I finally feel like me again, moving quietly through the house, not turning on many lights, as if the day can’t start until the lights are on and I’m trying to delay the moments I have to flip on the kitchen lights. To make my lunch. To swallow the pills I need each day. I can make tea in the dark of the kitchen and I do, the only light coming from the streetlights and the short burst of bright light from the fridge when I pull out the milk.
“I have done nothing all summer but wait for myself to be myself again.” So said Georgia O’Keeffe, and I feel that deeply.

The dark seasons are my time. I see it in my desire to reconnect, to gather: inviting some friends to Thanksgiving dinner, organizing an evening out with other friends, messaging the group chat about an event with a band we all like and reminding them that tickets will sell out so we should act quickly.
Fall means author events, too.

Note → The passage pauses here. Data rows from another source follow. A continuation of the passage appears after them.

Calculations on ZnMgSr in P-6m2, no. 187 with GGA-PBEsol yield a lowest optical phonon frequency at Γ (imaginary shown as negative) of 86.51 1/cm.
With GAM, we obtain for the (11-20) face of ZnCd4O5 in R3m, no. 160 (slab thickness = 7.0 Å) a conduction band minimum below the vacuum level of 4.82 eV.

Simulation summary

At the DFT-PBEsol level, the (100) surface of FePt (C2/m) (8.6 Å film) shows an electron work function of 5.17 eV.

Computed values

When HfZrNi (P4$_{2}$/mcm, No. 132) is calculated with DFT (PBE), the total magnetic moment per atom is 0.0 μ_B/atom.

DFT results

When Ta6Al7 (space group R-3m) (uniaxial strain ε = -1% along [11-20]) is calculated with EAM (force field), the volume per atom is 17.5 Å^3/atom. When Ru2PtAgAl6 (space group Amm2) is calculated with DFT (r2SCAN), the volume per atom is 14.3 Å^3/atom. We ran DFT (r2SCAN) on Ca2Pt6Si (space group C2/m) and found that its volume per atom is 17.6 Å^3/atom. We ran r²SCAN+D3(BJ) on Ti2SiPTe2 (space group P-4m2) and found that its volume per atom is 19.9 Å^3/atom. We ran DFT (r2SCAN) on WRu3CoSi5 (space group P4mm) and found that its volume per atom is 12.3 Å^3/atom. When Pd7Cu2 (space group C2/m) is calculated with EAM (force field), the volume per atom is 14.2 Å^3/atom. We ran MS0 on ordered Zn0.5Cd0.5TlF3 (space group P4/mmm) (under an applied pressure of 3 GPa) and found that its volume per atom is 15.4 Å^3/atom. We ran PET-OMat-S+D3(BJ) (machine-learned potential) on WMo2S2Se2Te2 (space group P3m1) ((0001) in-plane biaxial strain of -1%) and found that its volume per atom is 20.6 Å^3/atom.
Crystal & Functional & Remark & Step-down hop rate per path at 25 °C [s⁻¹] & Step-down hop rate per path at 100 °C [s⁻¹] & Step-down hop rate per path at 250 °C [s⁻¹] & Step-down hop rate per path at 400 °C [s⁻¹] \\
\hline
single Mo adatom at a close-packed step of Cu(100) & transition-state theory on r²SCAN+rVV10 & this method missed its lab check on barriers; the adatom is metastable, as it's lower once it enters or rearranges the surface & 0.069 & 39 & 53000 & 2.9e+06 \\
a single Mo adatom at a close-packed step, with Ni in every second site of its edge, of Mo(110) & transition-state theory on PBEsol & the same calculation in r2SCAN+rVV10 missed its lab check on barriers; the adatom is metastable, as it's lower once it enters or rearranges the surface; the added element's arrangement is assumed; the prefactor is assumed, and may be tenfold off & 3.2e-09 & 4.9e-05 & 2.9 & 1300 \\
single adatom of Ru at a step of type A (square microfacet) on Ru(0001), its edge row having Mg in every third site & transition-state theory on r²SCAN+rVV10 with PBEsol's prefactor & this method missed its lab check on barriers; the adatom is metastable, as it's lower once it enters or rearranges the surface; the slab's magnetism may be an artefact; the added element's arrangement is assumed & 0.035 & 24 & 40000 & 2.4e+06 \\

Jane Urquhart at the Art Gallery of Hamilton last week while dusk fell and the lights of the city crept in through the windows. The annual Wild Writers Literary Festival in Waterloo at the beginning of November for which I’ve treated myself to an entire weekend away and oh, the decadence and thrill of booking a hotel to be there for the duration, ensuring I won’t miss a thing.

I read something recently about how as adults we have been conditioned to crave summer because in our past, summer meant two full months of freedom from the regimented school days, and how that is the high we have all been chasing, and that has stuck with me. Truly though, we are not a monolith, and like many things one reads on the web, it is not at all nuanced and we as humans contain nuances, but I get what the person means. Summer is when the majority of us take vacation, should we be lucky enough to have vacation. Summer is when things slow down at our jobs (likely due to all the vacation) and when the mornings come early and the evenings seem to last forever, summer can feel like freedom.
But summer can also be cruel.
To me, summer is a harsh season, mostly because I can’t seem to spend much time outside without injuring myself in some way. Heat, sun, humidity, these are my enemies. It wasn’t always like that. Age can do a number on one’s tolerance for a lot of things.
Autumn is softer, to me. Even on days when the temperatures reach 25 or 27, there is the ability to cool off. Shade works, shall we say, in autumn, where it really doesn’t in summer. At least in southern Ontario it doesn’t. And, of course, there is the promise of an end to the hot weather. Hot days in October are numbered. Very hot days in April just work to remind you of what is coming in the next four to five months.

I am more than ready to embrace the coolness of the mornings. I’m ready to spend time reading on the porch on sunny, chilly afternoons. I’m ready to bundle up to bbq dinner and wear gloves to drink a glass of wine on the deck. I’m ready for it all, friends. Let’s do this.